OCHA defines informed consent as “an ethical (and in some cases, legal) mechanism ensuring that individuals voluntarily provide information with full knowledge of relevant risks.” Individuals must have a choice regarding their digital identities and must have control over these identities. This includes knowing how individual data is collected, used and shared, prior to their participation in the program. Once enrolled in the digital ID program, the aim is for individuals to be able to assert their identities across institutional and national borders, and across time. While leveraging technology can catalyze program scale and speed, strategically stepping back to conduct activities on the ground to achieve informed consent works towards ensuring that individuals can access choice and have ownership over their own decisions.

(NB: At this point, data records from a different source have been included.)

# Local structure and the atoms' vibrations: Si4SnPbO12, polymorph F1

The nominal charges in Si4SnPbO12 are Si +4, Sn +4, Pb +4 and O -2.

The phonons here are calculated in the learned interatomic potential that was used for the structure search.

Total scattering and X-ray absorption fine structure see distances between atoms, blurred by vibration. Neighbours tend to move together, so the blur is less than their separate motions would give. For two atoms joined by the unit vector d, the mean square relative displacement is σ² = d·U₁·d + d·U₂·d − 2⟨(d·u₁)(d·u₂)⟩, where U is an atom's own mean square displacement and the last term is summed over all the phonons with their phases.

Polymorph F1's values are those of ordering F1-1 (P-31m, 18 atoms) alone. It stands for 100% of the weight at 300 K, which is its own and that of any other orderings that weren't calculated and are assigned to it. It is periodic, so disorder among the sites isn't included.

## Polymorph F1

The phonons are the learned potential's, from a supercell of 3600 atoms and a mesh of 12×12×6 wave vectors. Distances are those of its static structure, with no thermal expansion.

### Near contacts

Each row is a set of contacts that symmetry makes equal, in the first shell of its two elements. Two elements are listed if their shortest distance is within 1.25 times the larger of their nearest-neighbour distances. A shell ends at the widest gap in their distances that begins within 1.35 times the shortest. σ² is in Å². The last column is the share of the two atoms' separate motion at 300 K that their moving together removes.

| Pair | Length (Å) | In the primitive cell | σ² at 20 K | σ² at 100 K | σ² at 200 K | σ² at 300 K | σ² at 450 K | σ² at 600 K | Correlation |
| --- | --- | --- | --- | --- | --- | --- | --- | --- | --- |
| Si–O | 1.758 | 12 | 0.0025 | 0.0025 | 0.0026 | 0.0028 | 0.0033 | 0.0039 | 49% |
| Si–O | 1.772 | 12 | 0.0025 | 0.0025 | 0.0026 | 0.0029 | 0.0034 | 0.0041 | 46% |
| Sn–O | 2.064 | 6 | 0.0021 | 0.0021 | 0.0024 | 0.0028 | 0.0035 | 0.0044 | 44% |
| Pb–O | 2.148 | 6 | 0.0021 | 0.0022 | 0.0025 | 0.0030 | 0.0039 | 0.0049 | 43% |

Where a shell is narrow, a measurement sees its thermal σ² and the static variance of its lengths added together. By kind, and split at any gap of over 0.2 Å, these are:

| Pair | Contacts in the primitive cell | Mean length (Å) | Static variance (Å²) | Thermal σ² at 20 K (Å²) | At 300 K | Range of lengths (Å) | Range of σ² at 300 K |
| --- | --- | --- | --- | --- | --- | --- | --- |
| Si–O | 24 | 1.765 | 0.0000 | 0.0025 | 0.0028 | 1.758 to 1.772 | 0.0028 to 0.0029 |
| Sn–O | 6 | 2.064 | 0.0000 | 0.0021 | 0.0028 | 2.064 to 2.064 | 0.0028 to 0.0028 |
| Pb–O | 6 | 2.148 | 0.0000 | 0.0021 | 0.0030 | 2.148 to 2.148 | 0.0030 to 0.0030 |

The mean σ² of each kind of near contact in F1. A stiff bond has a small value that rises slowly.

### Pair distribution

Every pair within 13.5 Å adds a Gaussian of variance σ² at its distance. With ρᵢⱼ(r) the pairs of two elements per Å and per atom, each counted from both of its atoms, ρ the atoms per Å³ and w an element's weight, G(r) = Σ wᵢ·wⱼ·ρᵢⱼ(r)/(⟨w⟩²·r) − 4πr·ρ. Here ρ = 1/9.158. For X-rays w is taken as the atomic number, and for neutrons it is the natural element's scattering length in pymatgen's table. At 300 K, in 1/Å²:

| r (Å) | X-rays | neutrons |
| --- | --- | --- |
| 1.20 | −1.65 | −1.65 |
| 1.30 | −1.78 | −1.78 |
| 1.40 | −1.92 | −1.92 |
| 1.50 | −2.06 | −2.06 |
| 1.60 | −2.15 | −2.12 |
| 1.70 | 0.20 | 1.90 |
| 1.80 | 1.52 | 4.20 |
| 1.90 | −2.38 | −2.26 |
| 2.00 | −0.63 | −1.27 |
| 2.10 | 4.32 | 1.95 |
| 2.20 | 0.96 | 0.04 |
| 2.30 | −2.50 | −0.89 |
| 2.40 | −3.08 | −2.40 |
| 2.50 | −1.89 | 2.88 |
| 2.60 | −1.11 | 5.10 |
| 2.70 | −1.73 | −0.55 |
| 2.80 | −3.28 | −1.91 |
| 2.90 | −3.10 | −0.41 |
| 3.00 | −3.05 | −0.60 |
| 3.10 | −1.53 | −0.94 |
| 3.20 | 0.59 | −0.31 |
| 3.30 | −0.43 | 0.15 |
| 3.40 | 5.38 | 0.10 |
| 3.50 | 14.72 | 3.66 |
| 3.60 | 2.44 | 0.36 |
| 3.70 | −2.12 | −1.59 |
| 3.80 | −3.56 | −1.51 |
| 3.90 | −4.38 | −2.43 |
| 4.00 | −4.64 | −3.53 |
| 4.10 | −3.16 | −1.68 |
| 4.20 | 1.40 | 0.37 |
| 4.30 | 6.39 | 4.13 |
| 4.40 | 5.17 | 1.63 |
| 4.50 | −1.13 | 0.32 |
| 4.60 | 10.07 | 5.06 |
| 4.70 | 8.80 | 3.91 |
| 4.80 | −3.80 | −1.19 |
| 4.90 | −5.96 | −3.86 |
| 5.00 | −5.21 | −2.35 |
| 5.10 | −0.60 | 2.17 |
| 5.20 | 0.98 | 3.01 |
| 5.30 | −3.74 | −1.37 |
| 5.40 | −4.57 | −1.79 |
| 5.50 | −4.17 | −0.28 |
| 5.60 | −5.11 | −2.58 |
| 5.70 | −1.60 | −1.72 |
| 5.80 | 9.52 | 1.10 |
| 5.90 | 1.71 | −1.19 |
| 6.00 | −6.05 | −4.24 |
| 6.10 | −6.93 | −4.50 |
| 6.20 | −5.34 | −1.65 |
| 6.30 | 1.83 | 1.08 |
| 6.40 | 22.62 | 6.11 |
| 6.50 | 8.03 | 4.35 |
| 6.60 | −2.66 | −0.58 |
| 6.70 | −2.72 | −0.46 |
| 6.80 | −1.86 | 1.83 |
| 6.90 | −1.09 | 4.17 |
| 7.00 | 1.95 | 7.21 |
| 7.10 | 3.94 | 4.82 |
| 7.20 | −2.86 | −3.45 |
| 7.30 | −3.66 | −3.99 |
| 7.40 | 8.21 | −0.19 |
| 7.50 | 2.32 | −1.74 |
| 7.60 | −5.94 | −3.69 |
| 7.70 | −5.08 | −3.84 |
| 7.80 | −6.28 | −4.87 |
| 7.90 | −5.95 | −4.27 |
| 8.00 | 3.75 | 1.29 |

The reduced pair distribution function of F1 at 20 and 300 K, weighted for X-rays and for neutrons. The peaks' widths come from harmonic vibration alone, with no instrument's blur.

### Kinetic energies and isotopes

An atom's kinetic energy K is half of its share of every mode's energy, and its mean force constant is its mass times its mean square angular frequency. K exceeds the classical 3kT/2 by an amount that, when hot, goes as the force constant over the mass, so among one element's sites the stiffest draws the heavy isotopes most. Modes too soft to count elsewhere are given their classical energy here. For a nominal isotope one unit heavier than the element's mean mass m, whether or not it has one, ln β = (K/kT − 3/2)/(m + 1), to first order in the mass. For the first site below at 300 K that is (62.282/25.852 − 1.5)/(16.00 + 1) = 53.48×10⁻³. Between two phases at equilibrium the difference of their 1000 ln β is the vibrational part of the fractionation, per thousand. In the heaviest elements the nucleus's size matters more.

“Technology can present an exciting opportunity to jump right in with a solution — maximizing scale and reach, but the larger issues we hope these impressive technologies will address are not technical ones — they are far more complex social issues. Therefore, a measured approach to design and delivery is critical; keeping the human aspects of this change — and our commitment to “do no harm” — as key drivers of all our decisions. We push ourselves continually to question our assumptions and to understand the change we are trying to make through the eyes and lives of the refugees”, shares Darren Hertz, Country Director, International Rescue Committee, Thailand.

Informed consent is not simply a legal hurdle in implementing a digital identity solution; it is a core component of empowering individuals to improve their own lives through these programs. There needs to be a movement towards recognizing true informed consent as a requirement for program success. ID2020 strives towards ensuring informed consent in all its programs.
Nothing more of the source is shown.